Many of us have shot video footage informally in the past. But, if you’re trying to shoot video for a project, there are a few questions that you should ask yourself…
- Sound. Am I shooting in a quiet place, so that the only audio I’m recording is the audio I want to be recording? (Because it would be a shame if your project was inaudible because you held the camera against the air conditioning unit.)
- Light. Is who or what I’m shooting clearly lit (or intentionally not clearly lit… or, at least, lit the way I want them to be)? Cameras are less able to adapt their light sensors than humans, so what seems clear to you may come out badly backlit (so no faces are visible) or too dark. Look through the viewfinder to make this decision. There’s lots to think about.
- Power. Is the camera fully charged, or plugged in? It would really be a shame to have it stop recording midway through your perfect take.
- Stability. There are lots of Hollywood techniques for adding “energy” to a scene, including handheld footage — it “makes you feel like you’re right there.” But, if you’re not trying to add that energy intentionally, don’t add it by accident: use a tripod. You can check them out from the Library.

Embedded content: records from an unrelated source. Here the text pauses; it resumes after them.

Surrogate-model predictions

orthorhombic Y3Ge5(011)/rock-salt LiF(100) interface by surrogate r2SCAN+rVV10 (remark: this method failed a lab check: work of separation) -> work of separation 0.59 J/m²
rhombohedral PdCoO2(0001)/tetragonal Mo2B(101) interface by surrogate r2SCAN+rVV10 -> work of separation 5.16 J/m²
α-Po(100)/β-Mo2N(001) interface by surrogate r2SCAN+rVV10 -> work of separation 1.68 J/m²
hexagonal NbB2(10-11)/orthorhombic ThSe2(101) interface by surrogate r2SCAN+rVV10 (remark: this method failed a lab check: work of separation) -> work of separation 0.94 J/m²
film of Be(0001) on Pb-terminated PbTiO3(100) by surrogate r2SCAN+rVV10 (remark: this method failed a lab check: a work of adhesion's change between two substrates) -> work of separation 0.59 J/m²
R-3m Pt3Te4(0001) on P-3m1 Nd2O2S(0001) by surrogate r2SCAN+rVV10 (remark: this method failed a lab check: work of separation) -> work of separation 0.64 J/m²
Fm-3m Cu(111) on P21/m TaS3(10-2) by surrogate r2SCAN+rVV10 -> work of separation 0.98 J/m²
film of Al3Sc(111) on TiB(101) by surrogate r2SCAN+rVV10 (remark: this method has passed no lab check, and failed one on pairs that react) -> work of separation 3.29 J/m²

- Framing. Look through the viewfinder and make sure that you are recording exactly what you want to be recording. Pay attention to the background — you’ll feel silly when you go back and realize that your video set in renaissance Italy has a digital clock sitting square in the middle of the frame. There’s lots to think about.
- Focus. Likewise, make sure that the camera is focused on what you want it to be focused on. Most cameras autofocus on the closest movement, but you can often either manually adjust focus or (on smart phones and iPads), tap on the object that should be the point of focus. If you record everything with your star actor out of focus, you’ll be disappointed.
- Do you have everything you brought with you? Especially if you checked your equipment out from the Library, double-check that you have everything before you pack up. There’s an inventory slip in the equipment case or bag. Use it.